While it’s interesting to have confirmation that one of the most relevant Pain Trades that remains in the hedge fund community is “short the US Consumer”, it’s always interesting to consider the context of that interesting point.
In the 2 part chart below, Andrew Barber shines a light on where this morning’s better than expected US Consumer Confidence number fits. The top part of the chart focuses on the our intermediate term TREND line, whereas the bottom part of the chart broadens our perspective to the long term (back to 1979).

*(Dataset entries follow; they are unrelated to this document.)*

Relaxed point defects in Ba3Mo2O9 (R-3c)

Each is one defect in a periodic cell, named by the atoms that it adds and removes. Nearby atoms may have rearranged, and its site needn't be the most stable one. Unless it was free, the lattice is the bulk crystal's, which may come from another functional.

Zr in place of one Mo atom (Ba12Mo7O36Zr), loosely relaxed in r2SCAN:
56
Lattice="-5.0657 -8.774 0 -10.1313 0 0 0 -5.8493 -9.2916" pbc="T T T"
Mo -5.057 -8.919 -8.975
O -10.799 -13.055 -8.162
O -8.66 -11.679 -8.223
O -10.931 -10.516 -8.201
O -5.856 -10.352 -8.23
Ba -8.429 -8.923 -8.229
O -3.449 -8.905 -8.195
O -10.917 -7.599 -8.155
O -5.847 -7.522 -8.187
Ba -3.479 -5.911 -8.202
O -8.197 -5.808 -8.16
Ba -13.4 -11.788 -8.111
O -6.401 -13.42 -7.389
Zr -9.953 -6.096 -7.409
Mo -10.088 -11.735 -6.715
O -1.592 -5.514 -6.164
O -9.28 -10.299 -5.975
O -11.711 -11.694 -5.933
Ba -11.76 -8.799 -5.924
Ba -6.735 -5.851 -5.886
O -4.239 -4.339 -5.907
O -9.339 -7.148 -5.784
O -9.287 -4.551 -5.771
Ba -6.758 -11.531 -5.657
O -6.625 -8.695 -5.656
O -4.163 -7.318 -5.696
O -4.235 -10.134 -5.618
Mo -4.996 -8.68 -4.888
Mo -9.998 -5.666 -4.407
O -11.139 -6.999 -3.954
O -10.887 -4.324 -3.61
Ba -8.424 -8.7 -3.508
O -8.507 -5.869 -3.472
O -10.925 -10.215 -3.387
O -5.847 -9.984 -3.41
O -13.729 -8.714 -3.392
O -5.791 -7.417 -3.431
Ba -3.369 -5.849 -3.389
O -5.891 -4.251 -3.409
O -3.439 -2.877 -3.417
Ba -8.421 -2.782 -3.435
Mo -5.05 -2.86 -2.638
Mo -5.123 -8.758 -1.95
Ba -6.764 -5.776 -1.269
O -6.741 -8.747 -1.165
O -9.367 -7.299 -1.159
O -4.329 -4.239 -1.196
O -6.573 -2.962 -1.155
O -9.332 -1.371 -1.207
Ba -11.82 -8.852 -1.06
O -4.384 -7.334 -1.117
O -11.788 -5.914 -1.117
O -9.353 -4.466 -1.149
Ba -1.718 -2.925 -1.098
O -4.332 -1.69 -1.135
Mo -10.146 -5.884 -0.373

Zr in place of one Mo atom (Ba12Mo7O36Zr, charge -1, atomic moments summing to 0.8 μB), loosely relaxed in r2SCAN:
56
Lattice="-5.0657 -8.774 0 -10.1313 0 0 0 -5.8493 -9.2916" pbc="T T T"
Mo -5.051 -8.783 -8.979
Ba -13.48 -11.787 -8.187
O -5.933 -10.129 -8.212
O -3.446 -8.859 -8.199
Ba -8.484 -8.739 -8.178
O -5.788 -7.341 -8.216
Ba -3.376 -5.796 -8.156
O -10.827 -12.987 -8.135
O -5.967 -13.013 -8.099
O -8.653 -11.639 -8.121
O -10.907 -10.45 -8.141
O -11.029 -7.475 -8.098
O -8.32 -5.857 -8.141
Zr -10.156 -5.858 -7.406
Mo -10.135 -11.661 -6.664
O -11.76 -11.691 -5.903
Ba -6.761 -11.732 -5.881
O -9.351 -10.232 -5.898
Ba -11.838 -8.733 -5.872
Ba -6.777 -5.851 -5.905
O -4.244 -4.302 -5.907
O -6.705 -8.786 -5.751
O -4.253 -7.398 -5.758
O -4.287 -10.236 -5.735
O -9.274 -7.066 -5.733
O -1.476 -5.852 -5.687
O -9.269 -4.638 -5.741
Mo -5.083 -8.8 -4.991
Mo -10.186 -5.849 -4.261
O -5.821 -10.056 -3.509
O -13.713 -8.789 -3.531
Ba -8.392 -8.754 -3.461
O -5.807 -7.498 -3.527
O -10.926 -7.295 -3.51
Ba -3.437 -5.885 -3.517
O -8.546 -5.849 -3.51
O -10.919 -4.392 -3.525
Ba -8.445 -2.909 -3.467
O -10.939 -10.293 -3.402
O -5.869 -4.33 -3.405
O -3.438 -2.922 -3.412
Mo -5.058 -2.921 -2.642
Mo -5.058 -8.774 -2.054
O -6.672 -8.769 -1.269
O -4.241 -7.361 -1.31
O -9.31 -1.41 -1.3
O -4.33 -4.221 -1.169
O -6.55 -2.905 -1.17
O -4.29 -1.645 -1.166
Ba -11.816 -8.817 -1.094
O -9.296 -7.255 -1.056
O -11.746 -5.856 -1.096
Ba -6.724 -5.819 -1.093
O -9.316 -4.432 -1.068
Ba -1.719 -2.907 -1.096
Mo -10.128 -5.845 -0.312

Zr in place of one Mo atom (Ba24Mo15O72Zr, charge -2), loosely relaxed in r2SCAN:
112
Lattice="0 11.6987 4.6458 10.1313 -5.8493 4.6458 10.1313 5.8493 -4.6458" pbc="T T T"
Zr 10.136 5.848 -2.744
Ba 8.497 3.016 -1.244
Ba 13.4 5.848 -1.246
Ba 8.498 8.682 -1.244
O 5.88 1.506 -1.109
O 16.011 1.521 -1.097
O 3.446 2.922 -1.097
O 13.578 2.919 -1.128
O 5.873 4.331 -1.129
O 16.02 4.337 -1.108
O 10.903 4.514 -1.108
O 8.593 5.848 -1.11
O 10.903 7.183 -1.106
O 10.949 10.297 -1.129
O 8.499 11.704 -1.109
O 10.942 13.103 -1.097
Mo 5.081 2.923 -0.348
Mo 15.194 2.936 -0.348
Mo 10.125 11.687 -0.348
Mo 10.136 5.849 0.264
O 1.836 0.007 1.137
Ba 6.75 0.034 1.128
Ba 16.928 0.048 1.132
O 4.374 1.65 1.137
O 14.442 1.649 1.125
O 19.343 1.582 1.138
Ba 1.709 2.861 1.131
O 6.572 2.943 1.121
Ba 11.847 2.957 1.088
O 16.65 2.96 1.137
O 4.341 4.217 1.124
O 14.431 4.218 1.121
O 9.324 4.441 1.086
Ba 6.773 5.811 1.088
Ba 16.863 5.826 1.128
O 11.758 5.852 1.089
O 9.316 7.252 1.087
Ba 11.781 8.78 1.089
O 9.397 10.386 1.121
Ba 6.79 11.688 1.127
O 11.616 11.682 1.124
O 9.377 12.937 1.137
Ba 11.759 14.639 1.132
O 9.224 15.958 1.137
O 9.333 -1.423 1.226
O 11.764 -0.015 1.215
O 9.321 1.386 1.201
O 4.24 7.369 1.216
O 14.404 7.376 1.201
O 6.675 8.783 1.201
O 16.831 8.791 1.225
O 4.236 10.178 1.227
O 14.395 10.192 1.216
Mo 10.137 -0.009 1.979
Mo 5.059 8.774 1.98
Mo 15.204 8.78 1.979
Mo 5.081 2.934 2.6
Mo 15.183 2.932 2.6
Mo 10.133 11.681 2.6
O 8.655 0.019 3.45
Ba 13.466 -0.003 3.447
O 10.887 1.297 3.438
O 5.912 1.535 3.365
O 15.987 1.522 3.365
O 3.458 2.943 3.365
Ba 8.482 2.893 3.408
O 13.555 2.935 3.363
O 5.898 4.343 3.362
O 15.979 4.351 3.365
Ba 3.399 5.888 3.446
Ba 13.517 5.897 3.41
O 5.814 7.471 3.438
Ba 8.398 8.756 3.409
O 13.697 8.777 3.438
O 10.946 10.27 3.362
O 8.507 11.661 3.366
Ba 13.535 11.66 3.447
O 10.954 13.082 3.365
O 10.88 -1.277 3.471
O 10.946 4.433 3.517
O 8.501 5.852 3.517
O 10.952 7.261 3.516
O 15.919 7.483 3.45
O 3.588 8.764 3.471
O 5.823 10.043 3.451
O 15.93 10.057 3.47
Ba 8.488 -2.911 3.559
Ba 18.541 8.805 3.56
Ba 3.368 11.652 3.56
Mo 10.133 5.849 4.263
Mo 10.147 0.034 4.931
Mo 5.09 8.744 4.931
Mo 15.161 8.769 4.931
O 9.294 -1.326 5.713
O 11.771 0.029 5.695
O 9.345 1.459 5.673
O 9.388 4.567 5.731
O 11.617 5.845 5.73
O 9.395 7.136 5.73
O 4.274 7.34 5.695
O 14.329 7.363 5.674
O 6.724 8.726 5.674
O 16.766 8.709 5.713
O 4.339 10.163 5.714
O 14.353 10.178 5.696
Ba 11.799 2.983 5.757
Ba 6.818 5.839 5.757
Ba 11.783 8.725 5.757
Mo 10.133 5.849 7.201
O 10.949 4.441 7.955
O 8.506 5.847 7.957
O 10.944 7.259 7.955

Understanding that, in the intermediate term (3 months or more), that some of the Q1 2009 confidence readings are some of the lowest on record is very important. That explains, partly at least, why the US Consumer Discretionary ETF (XLY) is the best performing sector in the SP500 today of the nine we have in our Sector Views. From a contrarian perspective, the Pain Trade on US Consumer shorts remains up as a result. It’s the highest short interest group in our SP500 Sector Studies. Being long of short interest continues to pay off.
In the long term however, this morning’s US Consumer confidence reading of 54.10 is a LOWER-HIGH (albeit barely) than those dead cat bounces we saw in both September of 2008 (61.4) and May of 2009 (54.8).
Interesting is as interesting does and, remember, tops are processes, not points.